From the patch review reply below, list every file path named in the change summary.

→ **Document section**
:::

Re: [PATCH 03/14] libxfs: support unmapping reflink blocks

From: Dave Chinner <david@fromorbit.com>
To: "Darrick J. Wong" <darrick.wong@oracle.com>
Cc: xfs@oss.sgi.com
Subject: Re: [PATCH 03/14] libxfs: support unmapping reflink blocks
Date: Wed, 1 Jul 2015 11:26:32 +1000	[thread overview]
Message-ID: <20150701012632.GR22807@dastard> (raw)
In-Reply-To: <20150625233930.4992.88802.stgit@birch.djwong.org>

On Thu, Jun 25, 2015 at 04:39:30PM -0700, Darrick J. Wong wrote:
> When we're unmapping blocks from a file, we need to decrease refcounts
> in the btree and only free blocks if they refcount is 1.
> 
> Signed-off-by: Darrick J. Wong <darrick.wong@oracle.com>
> ---
>  fs/xfs/libxfs/xfs_bmap.c          |    5 +
>  fs/xfs/libxfs/xfs_reflink_btree.c |  140 +++++++++++++++++++++++++++++++++++++
>  fs/xfs/libxfs/xfs_reflink_btree.h |    4 +
>  3 files changed, 147 insertions(+), 2 deletions(-)

:::

→ **Extracted information**
Within r2SCAN+D4, GaAl4As5 in Imm2 is found to have a hole mass (harmonic mean over directions) of 0.243 m_e. lithium hafnium chloride (Li2HfCl6) in R-3 was studied in mBEEF, where its hole mass (harmonic mean over directions) equals 1.914 m_e. Within r2SCAN+D3(BJ), GaIn2B2N5 in Cm (remark: doubtful) is found to have a hole mass (harmonic mean over directions) of 0.378 m_e. LaCdAsO in P4/nmm was studied in DFT-PBEsol, where its hole mass (harmonic mean over directions) equals 0.289 m_e, its shear modulus (Hill average) equals 38.96 GPa, its Young's modulus (Hill average) equals 98.68 GPa, its elastic constant C11 equals 157.2 GPa and its elastic constant C12 equals 41.17 GPa. Within DFT-PBEsol, magnesium zinc cadmium arsenide (Mg4ZnCdAs4) in Cm is found to have a hole mass (harmonic mean over directions) of 0.362 m_e, a shear modulus (Hill average) of 20.36 GPa, a Young's modulus (Hill average) of 54.26 GPa, a Poisson's ratio (Hill average) of 0.333 and a longitudinal speed of sound in a polycrystal of 4.169 km/s. Within DFT-HSE06, K2Na2Mg3ZnP4 in Fmm2 is found to have a hole mass (harmonic mean over directions) of 0.696 m_e, a shear modulus (Hill average) of 19.45 GPa, a Young's modulus (Hill average) of 48.54 GPa, a highest zone-centre vibration of the computed cell of 357.1 cm⁻¹, an energy of mixing from KNaMg2P2 and KNaZn2P2 in the P4mm structure of 0.235 meV/atom and a Poisson's ratio (Hill average) of 0.248. Within DFT-r2SCAN, Au2SnSSe2 in Cmc2_1 is found to have a hole mass (harmonic mean over directions) of 0.937 m_e. Within DFT-PBEsol, RaGaO6I in P312 is found to have a hole mass (harmonic mean over directions) of 2.013 m_e, a shear modulus (Hill average) of 40.26 GPa, a Young's modulus (Hill average) of 105.4 GPa, an elastic constant C11 of 182.2 GPa and an elastic constant C12 of 84.79 GPa. beryllium cadmium telluride (Be3CdTe4) in Cm was studied in DFT-PBEsol, where its hole mass (harmonic mean over directions) equals 0.355 m_e, its shear modulus (Hill average) equals 28.19 GPa, its Young's modulus (Hill average) equals 71.94 GPa, its highest zone-centre vibration of the computed cell equals 484.6 cm⁻¹, its energy of mixing from CdTe and BeTe in the P63mc structure equals 63.58 meV/atom and its Poisson's ratio (Hill average) equals 0.276. Within DFT (LDA), Cu2CdSiSeTe3 in Cm is found to have a hole mass (harmonic mean over directions) of 0.136 m_e, a shear modulus (Hill average) of 25.08 GPa, a Young's modulus (Hill average) of 66.37 GPa, a Poisson's ratio (Hill average) of 0.323 and a longitudinal speed of sound in a polycrystal of 4.028 km/s. RbScIn2I6 in R3 was studied in DFT-r2SCAN, where its hole mass (harmonic mean over directions) equals 0.873 m_e. Within DFT-r2SCAN, In3Ga2AlP6 in P-4m2 is found to have a hole mass (harmonic mean over directions) of 0.231 m_e.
Computed values

With sX-LDA, we obtain for Ba1 Bi1 Li1 (P63/mmc) (applied [0001]–[1-100] shear of +1.8%) a theoretical electronic band gap of 0.71 eV.

Calculations on N4 Ru1 Ti2 Zr1 (P-6m2) (under 9 GPa pressure) with HSE12 yield a theoretical electronic band gap of 0.00 eV.

Calculations on AgSnGaF6 (P3) (-0.75% biaxial strain in the (0001) plane) with HSE06 yield a theoretical electronic band gap of 5.03 eV.

Calculations on Ag3AsO4 (R3c) (+1% uniaxial strain along [11-20]) with GW (G0W0 from HSE06) yield a theoretical electronic band gap of 1.82 eV. As measured, unstrained Ag3AsO4 (P-43n) has a band gap of 1.6 eV (powder).

With AM05, we obtain for O7 Sr1 Ti3 (P21/m) (uniaxial strain ε = +2% along [100]) a theoretical electronic band gap of 2.48 eV.

Calculations on BC8 Si (uniaxial strain ε = +2.4% along [001]) with r2SCAN yield a theoretical electronic band gap of 0.00 eV. When unstrained Si (BC8, Ia-3) is measured, the band gap is 0.03 eV (direct).

Calculations on O6 Ru1 Ti2 (P312) ((0001)-plane biaxial strain: +1.5%) with HSE03 yield a theoretical electronic band gap of 0.00 eV.

Calculations on Sn1 Te2 (P-6m2) with HSE06 yield a theoretical electronic band gap of 0.00 eV.

Calculations on V2Sn3Se10 (P-3m1) (at 8 GPa) with M06-SX yield a theoretical electronic band gap of 0.00 eV.

Calculations on As2 N2 Nb3 Ta1 (Cm) (under 1.5 GPa pressure) with HSEsol yield a theoretical electronic band gap of 0.00 eV.

Calculations on Ge1 O10 Sc4 Si1 (I-4m2) with HSE06 yield a theoretical electronic band gap of 4.59 eV.

With HSE12s, we obtain for As4 Be2 Pb1 Sn1 (I-4) (under 1 GPa pressure) a theoretical electronic band gap of 0.56 eV.

With PBEsol, we obtain for Cu7 Pd3 (C2/m) (uniaxial strain ε = -2.4% along [001]) a theoretical electronic band gap of 0.00 eV.

Calculations on Ge1 Se2 (I-42d) (with the lattice vectors of GeS2) with B3PW91 yield a theoretical electronic band gap of 2.64 eV. When unstrained Ge1 Se2 (amorphous, glass) is measured, the optical gap is 2.24 eV (approximate).

With PBEsol, we obtain for Ca1 Ga2 Mg1 Ni1 (P4/mmm) (under 3 GPa pressure) a theoretical electronic band gap of 0.00 eV.

Calculations on Cu2GaAlSe4 (Aem2) with HSE06 yield a theoretical electronic band gap of 0.83 eV. As measured, CuAl0.5Ga0.5Se2 (alloy) has a band gap of 2.21 eV (single crystal, 10 K, from A exciton series, wavelength-modulated reflectivity).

Computed values

crystal & symmetry & method & remark & result & experiment \\
\hline
NbSeF$_2$ & P$\bar{1}$, no. 2 & r2SCAN+rVV10 & - & highest magnetic moment on any atom 0.50 Bohr magnetons; μ$_{0M}$ 0.00 T; spin polarization ratio at the Fermi energy (absolute value) 0.00 %; E(lowest non-FM order) − E(FM) -5 meV per magnetic atom & - \\
calcium lanthanum samarium oxide Ca$_7$La$_2$Sm$_2$O$_9$ & I4/mmm, no. 139 & r2SCAN & 4f moments left out & highest magnetic moment on any atom 0.13 Bohr magnetons; μ$_{0M}$ 0.04 T; spin polarization ratio at the Fermi energy (absolute value) 54 % & - \\
La$_4$Co$_2$Sn$_5$ intermetallic & C2/m, no. 12 & r2SCAN & - & highest magnetic moment on any atom 1.67 Bohr magnetons; μ$_{0M}$ 0.00 T; spin polarization ratio at the Fermi energy (absolute value) 0.00 %; E(lowest non-FM order) − E(FM) -12 meV per magnetic atom & - \\
CuSnO3 & Ibca & r2SCAN+U & - & highest magnetic moment on any atom 0.72 Bohr magnetons; μ$_{0M}$ 0.00 T; E(lowest non-FM order) − E(FM) -5 meV per magnetic atom & - \\
iron gallium antimonide Fe$_3$GaSb$_2$ & P6/mmm, no. 191 & r2SCAN & - & highest magnetic moment on any atom 2.61 Bohr magnetons; μ$_{0M}$ 0.79 T; spin polarization ratio at the Fermi energy (absolute value) 26 %; E(lowest non-FM order) − E(FM) 55 meV per magnetic atom & - \\
FeBSe$_3$ & R$\bar{3}$, no. 148 & r2SCAN+rVV10 & the magnetic order is undecided & highest magnetic moment on any atom 2.12 Bohr magnetons; μ$_{0M}$ 0.00 T & - \\
CoO & Pm-3n & r2SCAN+U & - & highest magnetic moment on any atom 2.48 Bohr magnetons; μ$_{0M}$ 0.00 T; E(lowest non-FM order) − E(FM) -64 meV per magnetic atom & CoO (NaCl type, Fm-3m): ordered moment 3.8 μB (for Co, extrapolated to 0 K) \\
scandium nitride Sc$_4$N & I$\bar{4}$3m, no. 217 & r2SCAN & the magnetic order is undecided & highest magnetic moment on any atom 0.19 Bohr magnetons; μ$_{0M}$ 0.04 T; spin polarization ratio at the Fermi energy (absolute value) 18 %; E(lowest non-FM order) − E(FM) -5 meV per magnetic atom & - \\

:::

→ **Response to the task**
fs/xfs/libxfs/xfs_bmap.c
fs/xfs/libxfs/xfs_reflink_btree.c
fs/xfs/libxfs/xfs_reflink_btree.h